Method 1 is more flexible: all parameters that can be modified by the user are available. The host program needs only copy the additional input file to the scratch directory before execution. Method 2 just gives access to the core parameters.
In this page, input style and input parameters available in Method 1 will be documented.

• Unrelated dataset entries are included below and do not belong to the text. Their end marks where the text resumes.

DFT results

When the band of the O-H stretch of hydrogen-bonded OH bonded to Si (the higher in wavenumber of 2 such; 2 modes per cell) at the reacting site after the step O-SiHCl2* + H2O → O-SiHCl(OH)* + HCl (earlier: SiHCl3 binds at O-H and loses Cl as HCl) on a-SiO$_{2}$ (4.1 OH/nm²) (1.5 nm² surface cell) is calculated with PBEsol (remark: such values missed their lab check in r2SCAN+rVV10; one small patch, and a learned potential made the glass; the product may have lower forms), the harmonic wavenumber (intensity-weighted mean) is 3170 cm-1.

We ran r2SCAN+rVV10 on a top Hf atom (originally bonded to 6 O) carrying 1 tfac (the surface has 1 H on its O atoms; tfac = trifluoroacetylacetonate) on bare monoclinic HfO2(-111) (1.31 nm² cell) and found that its Bader charge of the Hf atom is 2.78 e, its total Bader charge of the ligands is -0.77 e, its outward displacement of the Hf atom is 0.08 Å, its length of the Hf atom's shortest bond to the surface is 2.09 Å and its number of the Hf atom's remaining bonds to the surface is 6.

We ran TASK on r2SCAN geometries on the P63mc phase of ZnO incorporating 1.2×10²¹ Hf atoms per cm³ in place of 2.78% of its Zn atoms (periodic charge-neutral doping, pristine r2SCAN lattice constants, SOC not included) (remark: not checked against measurements) and found that its Fermi level above the conduction band edge (undoped host with as many electrons in rigid bands) is 1.615 eV and its density of states at the Fermi level (undoped host with as many electrons in rigid bands) is 3e+21 per eV per cm³.

When Al(C$_{2}$H$_{5}$)F$_{2}$* dissociation to AlF$_{2}$* + C$_{2}$H$_{5}$* on Al$_{3}$Ta(110)-Al is calculated with RPBE//rev-vdW-DF2 (remark: this method puts whole depositions too far uphill), the reaction energy (each species adsorbed separately) is 0.68 eV.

When ordered Ba0.25Sr0.75F2 in R-3m, #166 (+0.5% isotropic strain within the (0001) plane) is calculated with DFT-PBEsol, the a-axis length is 4.176 angstrom, the c lattice constant is 40.49 angstrom, the crystal density is 4.497 g/cm3, the average nearest-neighbor distance is 2.497 angstrom, the smallest first-neighbour distance of strontium is 2.470 angstrom and the longest Sr bond length in the first coordination shell is 2.538 angstrom.
When HfNb2N3 in P4/mmm (at 6 GPa) is calculated with DFT-r2SCAN, the a-axis length is 3.120 angstrom, the c lattice constant is 13.31 angstrom, the crystal density is 10.41 g/cm3, the average nearest-neighbor distance is 2.185 angstrom, the smallest first-neighbour distance of hafnium is 2.193 angstrom and the longest Hf bond length in the first coordination shell is 2.225 angstrom.
When As3Cl3Sn2Sr2 in Cm, #8 (-1.5% isotropic strain within the (100) plane) is calculated with rev-vdW-DF2, the a-axis length is 15.77 angstrom, the cell length b is 4.212 angstrom, the c lattice constant is 8.862 angstrom, the crystal density is 4.536 g/cm3, the average nearest-neighbor distance is 2.824 angstrom and the smallest first-neighbour distance of strontium is 2.836 angstrom.
When S3SbTl3 in R3m, #160 is calculated with DFT-PBEsol, the a-axis length is 9.370 angstrom, the c lattice constant is 7.364 angstrom, the crystal density is 7.394 g/cm3 and the average nearest-neighbor distance is 2.687 angstrom. Measurements on it find a = 9.519, c = 7.364 Å (diffraction).
When Ag6InSn in P4/mmm is calculated with DFT-PBE, the a-axis length is 4.289 angstrom, the c lattice constant is 8.356 angstrom, the crystal density is 9.513 g/cm3 and the average nearest-neighbor distance is 2.989 angstrom.
We ran DFT-PBE on ordered W0.5Mo0.5Ru3 in P-6m2, #187 (-3% isotropic strain within the (11-20) plane) and found that its a-axis length is 5.414 angstrom, its c lattice constant is 4.230 angstrom, its crystal density is 13.34 g/cm3, its average nearest-neighbor distance is 2.641 angstrom, its smallest first-neighbour distance of molybdenum is 2.638 angstrom and its longest Mo bond length in the first coordination shell is 2.824 angstrom.
We ran DFT-r2SCAN on O9Pb3TiZr2 in Cmmm, #65 (under an applied pressure of 6 GPa) and found that its a-axis length is 5.735 angstrom, its cell length b is 17.28 angstrom, its c lattice constant is 4.029 angstrom, its crystal density is 8.283 g/cm3, its average nearest-neighbor distance is 2.102 angstrom and its smallest first-neighbour distance of oxygen is 1.929 angstrom.
We ran DFT-PBEsol on Fe7Mn in Cmmm, #65 (+1% isotropic strain within the (010) plane) and found that its a-axis length is 2.805 angstrom, its cell length b is 3.898 angstrom, its c lattice constant is 15.98 angstrom, its crystal density is 8.475 g/cm3, its average nearest-neighbor distance is 2.401 angstrom and its smallest first-neighbour distance of manganese is 2.401 angstrom.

Calculated properties

Zn6Ga12Al (R-3)
functional: DFT-r2SCAN
ε_2^inter(0.5 eV): 242
ε_2^inter(0.75 eV): 141
ε_2^inter(1 eV): 97
ε_2^inter(1.25 eV): 71
ε_2^inter(1.5 eV): 50
ε_2^inter(2 eV): 25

First-principles data

Interstitial Sb (Sbᵢ) in cubic CoSi₂ in Fm-3m, #225 was studied in PBEsol (remark: not checked against measurements; may not be converged with the cell's size), where its formation energy relative to the most stable Sb site in the extreme Co-rich limit, where a native defect has zero formation energy equals 4.83 eV, its formation energy relative to the most stable Sb site in the extreme Si-rich limit, where a native defect has zero formation energy equals 4.40 eV and its defect formation energy relative to the lowest-energy Sb site, with chemical potentials halfway between their extremes equals 4.61 eV.

The reaction RuO4 → RuO3* + O* at a full inhibitor layer of ethanol (bound by EtOH → C2H5O* + ½ H2; 4.7 per nm²), less one molecule per cell, on Cu (111), bare (supercell area 1.48 nm², p_gas = 10 Pa) was studied in transition-state theory on rev-vdW-DF2//r2SCAN+rVV10 (remark: not checked against measurements; an unconfirmed saddle; its electronic state is in doubt; the inhibitors move aside, over an unknown barrier; with estimated vibrations), where its Arrhenius activation energy for reaction from the adsorbed state (250 °C) equals 0.57 eV, its common logarithm of the forward reaction rate coefficient (per second, from the adsorbed state) at 250 °C equals 7.7, its log10(k_rev/s⁻¹) at 250 °C equals 9.7 and its log10 of the forward turnover frequency in s⁻¹ at 250 °C, neglecting the reverse reaction equals 4.3.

Computed values

Within vdW-DF, trigonal CuRhCs4C4 (space group P-3m1, trigonal) (+4.5% isotropic strain within the (11-20) plane) is found to have a volume of 32.1 Å3/atom.

FeCo2Ni (space group R-3m) was studied in GGA-PBE, where its bare c-axis plasma frequency ωp,c equals 5.579 eV, its product of resistivity and electron mean free path, averaged over directions equals 6.793 10⁻¹⁶ Ω m², its bulk resistivity × MFP, basal plane equals 6.472 10⁻¹⁶ Ω m² and its ρ0λ along c equals 7.540 10⁻¹⁶ Ω m².

Within HSEsol, rhombohedral NbVLi2O6 (space group R3, rhombohedral) (same cell size and shape as Li2TaNbO6) is found to have a calculated min. direct gap of 4.036 eV.

Within vdW-DF-cx, orthorhombic Al4N3P (space group Amm2, orthorhombic) is found to have a volume of 12.8 Å3/atom.

In the lab, CuAlO2 (P63/mmc) at ambient pressure shows a volume of 9.99 Å³/atom (diffraction). 2H-cuprous aluminate (space group P63/mmc, hexagonal) (external pressure of 12 GPa) was studied in GGA-PBEsol, where its volume equals 9.3 Å3/atom.

In the lab, InN (P63mc) shows a formation enthalpy of -0.089 eV/atom (298 K, Barin thermochemical tables). wurtzite indium(III) nitride (space group P63mc, hexagonal) was studied in PET-OMAD-S (machine-learned potential), where its ΔHf equals -0.02 eV atom⁻¹.

Experimentally, Mg3As2 (cubic, Ia-3) has a band gap of 2.6 eV. trigonal magnesium arsenide was studied in HSEsol, where its calculated min. direct gap equals 1.647 eV.

Within GGA-PBEsol, tetragonal Cr2Nb2CN (space group P4mm, tetragonal) is found to have a volume of 11.1 Å3/atom.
DFT results

Task: estimate the GGA-PBEsol result for the band of the scissor of NH2 bonded to Si (5 modes per cell) at the reacting site before the step N-H* + Hf(NEtMe)4 → N-Hf(NEtMe)3* + HNEtMe on β-Si$_3$N$_4$(0001) with surface densities of 6.0 nm⁻² for NH$_2$ and 6.0 nm⁻² for NH (1.5 nm² supercell) (remark: not checked against measurements; rough, from few k-points).
Answer: IR intensity per cell summed over both in-plane directions 49 km/mol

With DFT (PBE), we obtain for Al₂PAs in Cm a harmonic mean of the directional hole effective masses of 0.290 m_0, a G_Hill of 43.37 GPa, an E_VRH of 109.0 GPa, a νH of 0.257 and a theoretical Vickers hardness (Hv, empirical model) of 6.549 GPa.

Simulation summary

* Sr4Zn4Ge19 [I-43m]: r²SCAN formation energy from the elements -0.24 eV atom⁻¹
* hafnium oxide phosphate [Cmce]: r²SCAN formation energy from the elements -3.12 eV atom⁻¹
* Be2OsV [I4/mmm]: r²SCAN average volume per atom 10.9 Å³ per atom
* NTi3 [R-3c], (11-26) surface plane: r²SCAN workfunction 3.32 eV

At the r2SCAN meta-GGA level, Mg6AuIn (P-6m2) shows an unscreened free-carrier plasma energy ħω_p of 5.61 eV, a minimum Drude plasma frequency over polarization directions of 5.48 eV, a lowest plasmon frequency of 11.19 eV, a Q_LSP (−ε′/ε″) at 633 nm of 1.1, a solar energy absorption of an opaque layer of 20 % and a daylight transmission at 10 nm thickness of 17 %.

Simulation summary

ReVS3Se in P3m1, no. 156, on the lattice of SnReS3Se by HSE06 -> largest local spin magnetic moment μ_spin 1.373 Bohr magnetons
SnHfSe4 in P2/m, no. 10 by PBE+D3(BJ) -> E_f -0.80 eV per atom
In2SbAs in P-4m2 by PET-OMat-S (machine-learned potential) -> volume per atom 33.0 Å³ per atom
Fe2RuBiO6 in R3, no. 146 by MS2 -> mean density of states in a window of roughly ±0.2 eV centred on EF 0.765 states/eV per atom, degree of spin polarisation around EF -11.57 %, largest local spin magnetic moment μ_spin 2.408 Bohr magnetons
Ni3Zr in Pm-3m, no. 221, on the lattice of TiNi3 by PBEsol -> mean distance to the closest neighbouring atom 2.518 Å, Zr-site bond length averaged over the 12 nearest neighbours 2.518 Å
Bi3Tl2Pt4Br3, freestanding sheet by PBE (remark: doubtful) -> VBM depth below vacuum 4.97 eV
2H-SiC in P63mc, started as wurtzite by WC -> K0 219 GPa; vs measured: SiC (phase not stated): bulk modulus 221 GPa
CuGd2RbSe4 in Cmcm, no. 63 by PBE+U -> net magnetic moment μ 0.00 Bohr magnetons per atom
Nb2Ta4N3 in Cm, no. 8, +2% biaxial strain in the (001) plane by rSCAN -> mean density of states in a window of roughly ±0.2 eV centred on EF 0.358 states/eV per atom
CuPt-ordered InGaAs2 in R3m, -1.5% biaxial strain in the (0001) plane by PBE (remark: without LO-TO splitting) -> top zone-centre optical mode 237 cm^-1
In2GeSiO7 in Cm, +1% biaxial strain in the (010) plane by PBEsol -> calculated band gap 2.39 eV
Mo4S6TeSe, freestanding sheet by HSE06 -> calculated band gap 2.14 eV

DFT results

According to SevenNet-l3i5 (machine-learned potential), an I_Cl center (2-fold site) in K2NaIrCl6 [I4/m, tetragonal] (1-in-18 replacement) has a substitution energy of 0.95 eV.
At the LDA level, a Sn_P center (site 2 of 2) in Al2NP [P3m1, trigonal] (1-in-8 replacement) (remark: doubtful: it includes the strain energy of another functional's geometry) shows a substitution energy of 2.67 eV.
According to r2SCAN, an As_Te center (site 2 of 6) in a sheet of Bi5SbS3Te6 (1-in-12 replacement) (remark: doubtful: the cells may differ in a second way, such as a distortion that only some of them made, so their differences needn't come from the stated change) has a substitution energy of 1.09 eV.
According to PBEsol, a Br_O center in rhombohedral lanthanum aluminium oxide [R-3c, rhombohedral] (1-in-24 replacement) has a substitution energy of 8.46 eV.
At the LDA level, a Si_As center (site 2 of 5) in In4Al3P2As5 [P1, triclinic] (1-in-10 replacement) (remark: doubtful: it includes the strain energy of another functional's geometry) shows a substitution energy of 1.57 eV.
According to r2SCAN, Mg substituting for In (6-fold site) in In2Ga2S3Te [Pm] (1 in 8) has a substitution energy of -0.22 eV.
According to HSE06+D3(BJ), a C_N center (site 1 of 9) in BiN9 [P-1, triclinic] (1-in-36 replacement) has a substitution energy of 2.34 eV.
According to r2SCAN, a Mg_Bi center (3-fold site) in pilsenite (Bi4Te3) [R-3m, rhombohedral] (1-in-16 replacement) has a substitution energy of 0.63 eV.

Simulation summary

| Compound | Space group | Case | Theory | Remark | Highest-frequency Γ mode without LO–TO splitting [1/cm] | expt. |
|---|---|---|---|---|---|---|
| MgZnPb₂Br₈ | C2/m | ε_[010] = -3%, uniaxial | HSE06+D3(BJ) | without LO-TO splitting | 244 | - |
| ZnWO₄ | P2/c | - | HSE | without LO-TO splitting | 927 | highest zone-centre phonon 906 cm⁻¹ (Raman spectroscopy) |
| Mg2V2O7 | C2/m | -1.5% biaxial strain in the (100) plane, other dimensions held | r²SCAN | without LO-TO splitting | 953 | - |
| CaLi2Zn2 | I4/mmm | on the lattice of CaCu2Zn2 | PET-OMat-S (machine-learned potential) | without LO-TO splitting | 435 | - |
Computed values

- tetragonal V3Fe3Co2 (space group P-4m2), -0.5% biaxial strain in the (001) plane: DFT-r2SCAN (remark: doubtful) electronic density of states near the Fermi level (within about 0.2 eV) 0.387 states/eV per atom, spin polarisation in the vicinity of the Fermi level 39.35 %, highest spin moment of any atom 2.761 μ_B
- HfMoS4 (space group P-6m2), -1.5% biaxial strain in the (0001) plane, other dimensions held: LDA+SOC (remark: doubtful) electronic density of states near the Fermi level (within about 0.2 eV) 0.129 states/eV per atom
- monoclinic FeSbTe4 (space group P2/m), +5.4% shear strain between [010] and [001]: rev-vdW-DF2 electronic density of states near the Fermi level (within about 0.2 eV) 0.586 states/eV per atom, total energy per atom referenced to zero strain 8.992 meV atom⁻¹, shear stress τ 1.986 GPa
- orthorhombic Nb3MoRu4 (space group Pmmm): DFT-r2SCAN electronic density of states near the Fermi level (within about 0.2 eV) 1.043 states/eV per atom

Computed values

baddeleyite-type HfO$_{2}$, Fe at an interstitial site, charge +2, spin 2, about Ci symmetry, nucleus: Hf with 7 O at 2.03 to 2.24 Å, 3.79 Å from the atom with the most spin, mean of 2 alike by DD-PBE0 on HSE06 geometries (remark: hardly checked against measurements for such a metal; the isotropic part lacks core polarization) → isotropic hyperfine coupling constant of ¹⁷⁷Hf 1.66 MHz, ¹⁷⁷Hf dipolar HFC A$_{dip}$ (A∥ = A$_{iso}$ + 2A_dip) 0.22 MHz
ordered Hf$_{0.5}$Zr$_{0.5}$O$_{2}$ [Pc], C atom occupying an O lattice site, polar orthorhombic phase, Hf and Zr in alternate (001) planes, charge -1, spin 1/2, on the O site with 2 Hf and 2 Zr at a mean 2.19 Å, about C1 symmetry, nucleus: Hf with 7 O at 2.04 to 2.25 Å, 4.23 Å from the atom with the most spin by DD-PBE0 on HSE06 geometries (remark: this charge is never the stable one; the isotropic part lacks core polarization) → isotropic hyperfine coupling constant of ¹⁷⁷Hf 10.2 MHz, ¹⁷⁷Hf dipolar HFC A$_{dip}$ (A∥ = A$_{iso}$ + 2A_dip) 0.63 MHz
HfSiO4 [I41/amd], P on Si's site, charge 0, spin 1/2, about C2 symmetry, nucleus: Hf with 8 O at 2.11 to 2.30 Å, 3.01 Å from the atom with the most spin, mean of 2 alike by PBEsol on HSE06 geometries (remark: this charge is never the stable one; the isotropic part lacks core polarization) → isotropic hyperfine coupling constant of ¹⁷⁷Hf -2.38 MHz, ¹⁷⁷Hf dipolar HFC A$_{dip}$ (A∥ = A$_{iso}$ + 2A_dip) 0.58 MHz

Note that it is also possible to run the module standalone and use a classical charge
distribution.
The classical charge distribution can be specified by giving a molecular geometry
in the molecule section and an additional point multipoles distribution
in the charge distribution section.
The run_pcm
executable has to be compiled for a standalone run with:
python go_pcm.py -x molecule.inp
where the molecule.inp
input file looks like:
units = angstrom
codata = 2002
medium
{
solvertype = cpcm
correction = 0.5
solvent = cyclohexane
}
cavity
{
type = gepol
area = 0.6
radiiset = uff
mode = implicit
}
molecule
{
# x, y, z, q
geometry = [0.000000000, 0.00000000, 0.08729478, 9.0,
0.000000000, 0.00000000, -1.64558444, 1.0]
}
Input style¶
The input for PCMSolver is parsed through the Getkw library written by Jonas Juselius
and is organized in sections and keywords. Input reading is
case-insensitive. An example input structure is shown below, there are also
some working examples in the directory examples
. A general input
parameter has the following form (Keyword = [Data type]):
Units = [String]
CODATA = [Integer]
Cavity {
Type = [String]
NpzFile = [String]
Area = [Double]
Scaling = [Bool]
RadiiSet = [String]
MinRadius = [Double]
Mode = [String]
Atoms = [Array of Integers]
Radii = [Array of Doubles]
Spheres = [Array of Doubles]
}
Medium {
Nonequilibrium = [Bool]
Solvent = [String]
SolverType = [String]
MatrixSymm = [Bool]
Correction = [Double]
DiagonalIntegrator = [String]
DiagonalScaling = [Double]
ProbeRadius = [Double]
Green<GreenTag> {
Type = [String]
Der = [String]
Eps = [Double]
EpsDyn = [Double]
Eps1 = [Double]
EpsDyn1 = [Double]
Eps2 = [Double]
EpsDyn2 = [Double]
Center = [Double]
Width = [Double]
InterfaceOrigin = [Array of Doubles]
MaxL = [Integer]
}
}
Molecule {
MEP = [Bool]
Geometry = [Double]
}
ChargeDistribution {
Monopoles = [Double]
Dipoles = [Double]
}
Array-valued keywords will expect the array to be given in comma-separated format and enclosed in square brackets. The purpose of tags is to distinguish between cases in which multiple instances of the same kind of object can be managed by the program. There exist only certain legal tagnames and these are determined in the C++ code. Be aware that the input parsing script does not check the correctness of tags.
Input parameters¶
Available sections:
top section: sets up parameters affecting the module globally;
Cavity: sets up all information needed to form the cavity and discretize its surface;
Medium: sets up the solver to be used and the properties of the medium, i.e. the Green’s functions inside and outside the cavity;
Green, subsection of medium. Sets up the Green’s function inside and outside the cavity.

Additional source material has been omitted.